WHAT YOU ARE ASKED TO DO: From the entries that follow, reproduce exactly and only the lines from the line with "gap 0.2 eV | - |" to the line with "1.923 μ_B | - |", endpoints included.

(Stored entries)
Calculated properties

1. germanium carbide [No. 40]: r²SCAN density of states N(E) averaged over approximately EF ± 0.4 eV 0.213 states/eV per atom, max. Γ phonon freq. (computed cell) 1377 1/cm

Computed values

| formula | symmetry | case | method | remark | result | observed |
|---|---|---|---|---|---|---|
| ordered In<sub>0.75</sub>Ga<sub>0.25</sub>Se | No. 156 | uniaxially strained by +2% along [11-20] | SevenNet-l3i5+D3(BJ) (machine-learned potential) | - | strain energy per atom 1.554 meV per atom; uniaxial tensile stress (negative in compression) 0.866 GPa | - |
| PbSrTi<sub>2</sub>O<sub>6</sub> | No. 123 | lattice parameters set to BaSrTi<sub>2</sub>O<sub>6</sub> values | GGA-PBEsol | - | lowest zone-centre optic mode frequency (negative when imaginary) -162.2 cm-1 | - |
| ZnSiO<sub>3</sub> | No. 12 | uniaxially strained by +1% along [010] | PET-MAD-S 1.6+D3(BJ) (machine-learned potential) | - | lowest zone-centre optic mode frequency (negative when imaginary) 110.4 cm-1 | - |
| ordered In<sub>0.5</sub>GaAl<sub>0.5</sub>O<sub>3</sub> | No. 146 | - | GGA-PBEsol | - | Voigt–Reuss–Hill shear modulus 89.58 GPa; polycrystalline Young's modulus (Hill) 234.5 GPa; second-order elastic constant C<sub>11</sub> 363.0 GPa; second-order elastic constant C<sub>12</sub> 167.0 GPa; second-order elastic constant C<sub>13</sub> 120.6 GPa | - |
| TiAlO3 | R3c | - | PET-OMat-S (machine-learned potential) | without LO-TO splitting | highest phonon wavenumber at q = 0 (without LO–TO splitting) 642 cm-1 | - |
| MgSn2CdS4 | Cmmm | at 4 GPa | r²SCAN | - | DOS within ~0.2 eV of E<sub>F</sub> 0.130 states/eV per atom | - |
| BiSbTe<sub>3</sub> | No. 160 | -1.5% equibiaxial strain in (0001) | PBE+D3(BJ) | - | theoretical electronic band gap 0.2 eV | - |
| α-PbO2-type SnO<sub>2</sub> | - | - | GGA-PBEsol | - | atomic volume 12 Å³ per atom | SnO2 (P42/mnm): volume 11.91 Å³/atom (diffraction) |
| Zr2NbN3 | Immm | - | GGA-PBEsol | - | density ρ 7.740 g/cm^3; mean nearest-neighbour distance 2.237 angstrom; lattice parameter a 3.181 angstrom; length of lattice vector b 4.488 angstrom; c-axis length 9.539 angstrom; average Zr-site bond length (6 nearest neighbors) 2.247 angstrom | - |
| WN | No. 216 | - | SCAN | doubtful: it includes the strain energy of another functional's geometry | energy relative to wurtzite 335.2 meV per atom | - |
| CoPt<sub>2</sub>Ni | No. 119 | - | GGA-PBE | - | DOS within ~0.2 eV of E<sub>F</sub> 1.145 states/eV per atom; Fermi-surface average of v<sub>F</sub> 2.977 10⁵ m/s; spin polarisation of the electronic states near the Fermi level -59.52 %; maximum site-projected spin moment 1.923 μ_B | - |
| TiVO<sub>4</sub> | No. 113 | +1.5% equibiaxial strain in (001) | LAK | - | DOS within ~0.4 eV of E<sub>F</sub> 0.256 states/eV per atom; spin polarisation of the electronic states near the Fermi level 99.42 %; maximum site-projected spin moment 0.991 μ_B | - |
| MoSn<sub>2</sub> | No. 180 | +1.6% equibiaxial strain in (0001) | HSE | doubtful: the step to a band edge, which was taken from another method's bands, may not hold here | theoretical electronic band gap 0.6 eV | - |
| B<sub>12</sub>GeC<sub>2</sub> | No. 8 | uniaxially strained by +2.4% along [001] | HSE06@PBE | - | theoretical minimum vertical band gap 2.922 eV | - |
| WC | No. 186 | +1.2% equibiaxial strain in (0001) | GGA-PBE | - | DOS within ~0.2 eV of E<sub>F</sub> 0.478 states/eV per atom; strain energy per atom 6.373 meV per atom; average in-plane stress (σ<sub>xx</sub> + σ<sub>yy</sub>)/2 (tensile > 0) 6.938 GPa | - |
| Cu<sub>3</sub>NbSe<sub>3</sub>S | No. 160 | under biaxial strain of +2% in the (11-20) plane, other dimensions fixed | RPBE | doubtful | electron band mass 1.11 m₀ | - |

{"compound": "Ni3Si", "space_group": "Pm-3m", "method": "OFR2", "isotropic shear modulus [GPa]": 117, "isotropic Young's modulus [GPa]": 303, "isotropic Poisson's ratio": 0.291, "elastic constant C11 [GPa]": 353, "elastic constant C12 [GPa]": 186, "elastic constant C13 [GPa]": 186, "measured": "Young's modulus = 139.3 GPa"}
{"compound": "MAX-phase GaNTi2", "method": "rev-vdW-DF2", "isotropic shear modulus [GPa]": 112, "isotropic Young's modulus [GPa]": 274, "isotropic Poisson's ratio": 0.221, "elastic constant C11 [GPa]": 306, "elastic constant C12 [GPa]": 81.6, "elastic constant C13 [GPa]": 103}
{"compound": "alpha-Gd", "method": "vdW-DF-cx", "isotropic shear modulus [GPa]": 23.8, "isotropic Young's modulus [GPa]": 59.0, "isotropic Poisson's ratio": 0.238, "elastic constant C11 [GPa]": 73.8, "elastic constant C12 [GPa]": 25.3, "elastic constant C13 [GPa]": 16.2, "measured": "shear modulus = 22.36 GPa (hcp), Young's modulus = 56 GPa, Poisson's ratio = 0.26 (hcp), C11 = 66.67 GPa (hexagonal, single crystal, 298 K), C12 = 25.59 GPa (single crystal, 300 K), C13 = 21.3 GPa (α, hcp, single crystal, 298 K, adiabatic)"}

SOLUTION FOR THIS TASK:
| BiSbTe<sub>3</sub> | No. 160 | -1.5% equibiaxial strain in (0001) | PBE+D3(BJ) | - | theoretical electronic band gap 0.2 eV | - |
| α-PbO2-type SnO<sub>2</sub> | - | - | GGA-PBEsol | - | atomic volume 12 Å³ per atom | SnO2 (P42/mnm): volume 11.91 Å³/atom (diffraction) |
| Zr2NbN3 | Immm | - | GGA-PBEsol | - | density ρ 7.740 g/cm^3; mean nearest-neighbour distance 2.237 angstrom; lattice parameter a 3.181 angstrom; length of lattice vector b 4.488 angstrom; c-axis length 9.539 angstrom; average Zr-site bond length (6 nearest neighbors) 2.247 angstrom | - |
| WN | No. 216 | - | SCAN | doubtful: it includes the strain energy of another functional's geometry | energy relative to wurtzite 335.2 meV per atom | - |
| CoPt<sub>2</sub>Ni | No. 119 | - | GGA-PBE | - | DOS within ~0.2 eV of E<sub>F</sub> 1.145 states/eV per atom; Fermi-surface average of v<sub>F</sub> 2.977 10⁵ m/s; spin polarisation of the electronic states near the Fermi level -59.52 %; maximum site-projected spin moment 1.923 μ_B | - |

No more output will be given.